▸ **EXERCISE**
Write every entry out again, exactly as given.

= = = =

Relaxed structures: GaSb/GaAs0.875Sb0.125 on GaAs0.4375Sb0.5625(001)

Each layer is strained to the substrate's lattice, and an alloy is one quasirandom cell.

Bulk GaAs0.875Sb0.125, strained in its (001) plane (GaAs0.875Sb0.125), relaxed in r2SCAN+rVV10:
{"group": "C2", "cell": {"a": 11.818, "b": 11.818, "c": 11.052, "beta": 90.0}, "sites": [["As", "4c", 0.1233, 0.1247, 0.6226], ["As", "4c", 0.1234, 0.1255, 0.1275], ["As", "4c", 0.1245, 0.8767, 0.3771], ["As", "4c", 0.125, 0.3728, 0.8723], ["As", "4c", 0.1252, 0.3732, 0.3778], ["As", "4c", 0.1254, 0.8771, 0.873], ["As", "4c", 0.1268, 0.6254, 0.6228], ["Ga", "2a", 0, 0.0014, 0], ["Ga", "2a", 0, 0.4883, 0], ["Ga", "2b", 0, 0.002, 0.5], ["Ga", "2b", 0, 0.5003, 0.5], ["Ga", "4c", 0.0006, 0.2486, 0.7473], ["Ga", "4c", 0.0057, 0.7555, 0.7438], ["Ga", "4c", 0.244, 0.9955, 0.7411], ["Ga", "4c", 0.2445, 0.2549, 0.0061], ["Ga", "4c", 0.2492, 0.249, 0.5021], ["Ga", "4c", 0.2496, 0.0004, 0.2505], ["Sb", "4c", 0.1264, 0.6246, 0.1272]]}

A superlattice of the two layers (21 As, 48 Ga and 27 Sb atoms), relaxed in r2SCAN:
96
Lattice="8.3566 0 0 0 8.3566 0 0 0 35.426" pbc="T T T"
Ga 0.001 4.189 0.736
Ga 4.177 4.18 0.719
Ga 4.149 0 0.757
Ga 0.027 8.344 0.773
Sb 2.093 4.183 2.307
Sb 6.262 4.183 2.302
Sb 6.262 8.352 2.307
Sb 2.093 8.351 2.357
Ga 2.09 2.099 3.891
Ga 6.266 2.089 3.874
Ga 2.093 6.256 3.9
Ga 6.263 6.267 3.882
Sb 4.182 2.092 5.456
Sb 8.352 2.092 5.453
Sb 4.182 6.263 5.464
Sb 8.352 6.263 5.457
Ga 4.178 0.001 7.027
Ga 8.355 0 7.024
Ga 4.18 4.175 7.032
Ga 8.353 4.176 7.029
Sb 2.088 0 8.598
Sb 6.268 0 8.597
Sb 2.088 4.177 8.598
Sb 6.268 4.177 8.598
Ga 2.088 2.089 10.171
Ga 6.267 2.091 10.166
Ga 2.088 6.266 10.17
Ga 6.267 6.264 10.164
Sb 4.182 2.092 11.737
Sb 8.352 2.092 11.738
Sb 4.182 6.263 11.736
Sb 8.352 6.262 11.735
Ga 4.191 -0.001 13.297
Ga 4.179 4.177 13.314
Ga 8.356 4.178 13.314
Ga 8.342 8.354 13.297
Sb 2.088 8.353 14.834
Sb 2.089 4.18 14.885
Sb 6.268 4.18 14.891
Sb 6.267 8.354 14.889
Ga 2.087 2.061 16.419
Ga 2.093 6.294 16.426
Ga 6.27 2.089 16.461
Ga 6.263 6.266 16.469
Sb 0.022 2.071 18.011
Sb 4.157 2.066 18.003
Sb 0.021 6.291 18.008
Sb 4.156 6.286 18.014
Ga 0.102 4.183 19.541
Ga 4.07 4.175 19.538
Ga 0.01 0.001 19.624
Ga 4.172 0.001 19.622
As 6.265 -0.001 20.991
As 2.09 4.181 20.997
Sb 6.262 4.184 20.969
As 2.094 8.354 20.997
Ga 6.26 2.006 22.418
Ga 2.096 2.083 22.36
Ga 2.091 6.274 22.374
Ga 6.266 6.357 22.432
As 0.011 2.073 23.718
As 4.168 2.075 23.763
As 0.011 6.284 23.76
As 4.168 6.285 23.767
Ga 0.016 0.024 25.101
Ga 4.163 0.002 25.136
Ga 0 4.154 25.078
Ga 4.182 4.179 25.115
As 2.07 0.016 26.463
As 6.288 0.015 26.466
As 2.071 4.163 26.457
As 6.29 4.164 26.463
Ga 2.082 2.075 27.843
Ga 2 6.28 27.771
Ga 6.364 6.267 27.798
Ga 6.275 2.09 27.865
As 0.017 2.081 29.224
As 4.161 2.073 29.223
As 0.021 6.281 29.228
Sb 4.166 6.275 29.228
Ga 0.011 0.014 30.63
Ga 4.082 4.078 30.638
Ga 0.086 4.174 30.566
Ga 4.174 0.09 30.702
As 2.076 0.022 32.039
As 6.285 0.025 32.038
As 2.067 4.158 32.045
Sb 6.28 4.162 32.048
Ga 2.063 2.082 33.432
Ga 2.088 6.277 33.393
Ga 6.291 1.998 33.507
Ga 6.266 6.367 33.465
As 0.017 2.067 34.849
As 4.161 2.069 34.801
As 0.016 6.289 34.797
As 4.16 6.291 34.794

Relaxed structures: Ca3Pd4Bi2

One point defect at a time was put into Ca3Pd4Bi2: Pd vacancy (9-fold site); Pd vacancy (10-fold site). The perfect cell has 36 atoms. Its lattice was held, and the atoms relaxed.

A neutral Pd vacancy (9-fold site) in Ca3Pd4Bi2 (C2/m), 36-atom cell, relaxed in r2SCAN:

= = = =

▸ **REPLY TO THE EXERCISE**
Relaxed structures: GaSb/GaAs0.875Sb0.125 on GaAs0.4375Sb0.5625(001)

Each layer is strained to the substrate's lattice, and an alloy is one quasirandom cell.

Bulk GaAs0.875Sb0.125, strained in its (001) plane (GaAs0.875Sb0.125), relaxed in r2SCAN+rVV10:
{"group": "C2", "cell": {"a": 11.818, "b": 11.818, "c": 11.052, "beta": 90.0}, "sites": [["As", "4c", 0.1233, 0.1247, 0.6226], ["As", "4c", 0.1234, 0.1255, 0.1275], ["As", "4c", 0.1245, 0.8767, 0.3771], ["As", "4c", 0.125, 0.3728, 0.8723], ["As", "4c", 0.1252, 0.3732, 0.3778], ["As", "4c", 0.1254, 0.8771, 0.873], ["As", "4c", 0.1268, 0.6254, 0.6228], ["Ga", "2a", 0, 0.0014, 0], ["Ga", "2a", 0, 0.4883, 0], ["Ga", "2b", 0, 0.002, 0.5], ["Ga", "2b", 0, 0.5003, 0.5], ["Ga", "4c", 0.0006, 0.2486, 0.7473], ["Ga", "4c", 0.0057, 0.7555, 0.7438], ["Ga", "4c", 0.244, 0.9955, 0.7411], ["Ga", "4c", 0.2445, 0.2549, 0.0061], ["Ga", "4c", 0.2492, 0.249, 0.5021], ["Ga", "4c", 0.2496, 0.0004, 0.2505], ["Sb", "4c", 0.1264, 0.6246, 0.1272]]}

A superlattice of the two layers (21 As, 48 Ga and 27 Sb atoms), relaxed in r2SCAN:
96
Lattice="8.3566 0 0 0 8.3566 0 0 0 35.426" pbc="T T T"
Ga 0.001 4.189 0.736
Ga 4.177 4.18 0.719
Ga 4.149 0 0.757
Ga 0.027 8.344 0.773
Sb 2.093 4.183 2.307
Sb 6.262 4.183 2.302
Sb 6.262 8.352 2.307
Sb 2.093 8.351 2.357
Ga 2.09 2.099 3.891
Ga 6.266 2.089 3.874
Ga 2.093 6.256 3.9
Ga 6.263 6.267 3.882
Sb 4.182 2.092 5.456
Sb 8.352 2.092 5.453
Sb 4.182 6.263 5.464
Sb 8.352 6.263 5.457
Ga 4.178 0.001 7.027
Ga 8.355 0 7.024
Ga 4.18 4.175 7.032
Ga 8.353 4.176 7.029
Sb 2.088 0 8.598
Sb 6.268 0 8.597
Sb 2.088 4.177 8.598
Sb 6.268 4.177 8.598
Ga 2.088 2.089 10.171
Ga 6.267 2.091 10.166
Ga 2.088 6.266 10.17
Ga 6.267 6.264 10.164
Sb 4.182 2.092 11.737
Sb 8.352 2.092 11.738
Sb 4.182 6.263 11.736
Sb 8.352 6.262 11.735
Ga 4.191 -0.001 13.297
Ga 4.179 4.177 13.314
Ga 8.356 4.178 13.314
Ga 8.342 8.354 13.297
Sb 2.088 8.353 14.834
Sb 2.089 4.18 14.885
Sb 6.268 4.18 14.891
Sb 6.267 8.354 14.889
Ga 2.087 2.061 16.419
Ga 2.093 6.294 16.426
Ga 6.27 2.089 16.461
Ga 6.263 6.266 16.469
Sb 0.022 2.071 18.011
Sb 4.157 2.066 18.003
Sb 0.021 6.291 18.008
Sb 4.156 6.286 18.014
Ga 0.102 4.183 19.541
Ga 4.07 4.175 19.538
Ga 0.01 0.001 19.624
Ga 4.172 0.001 19.622
As 6.265 -0.001 20.991
As 2.09 4.181 20.997
Sb 6.262 4.184 20.969
As 2.094 8.354 20.997
Ga 6.26 2.006 22.418
Ga 2.096 2.083 22.36
Ga 2.091 6.274 22.374
Ga 6.266 6.357 22.432
As 0.011 2.073 23.718
As 4.168 2.075 23.763
As 0.011 6.284 23.76
As 4.168 6.285 23.767
Ga 0.016 0.024 25.101
Ga 4.163 0.002 25.136
Ga 0 4.154 25.078
Ga 4.182 4.179 25.115
As 2.07 0.016 26.463
As 6.288 0.015 26.466
As 2.071 4.163 26.457
As 6.29 4.164 26.463
Ga 2.082 2.075 27.843
Ga 2 6.28 27.771
Ga 6.364 6.267 27.798
Ga 6.275 2.09 27.865
As 0.017 2.081 29.224
As 4.161 2.073 29.223
As 0.021 6.281 29.228
Sb 4.166 6.275 29.228
Ga 0.011 0.014 30.63
Ga 4.082 4.078 30.638
Ga 0.086 4.174 30.566
Ga 4.174 0.09 30.702
As 2.076 0.022 32.039
As 6.285 0.025 32.038
As 2.067 4.158 32.045
Sb 6.28 4.162 32.048
Ga 2.063 2.082 33.432
Ga 2.088 6.277 33.393
Ga 6.291 1.998 33.507
Ga 6.266 6.367 33.465
As 0.017 2.067 34.849
As 4.161 2.069 34.801
As 0.016 6.289 34.797
As 4.16 6.291 34.794

Relaxed structures: Ca3Pd4Bi2

One point defect at a time was put into Ca3Pd4Bi2: Pd vacancy (9-fold site); Pd vacancy (10-fold site). The perfect cell has 36 atoms. Its lattice was held, and the atoms relaxed.

A neutral Pd vacancy (9-fold site) in Ca3Pd4Bi2 (C2/m), 36-atom cell, relaxed in r2SCAN:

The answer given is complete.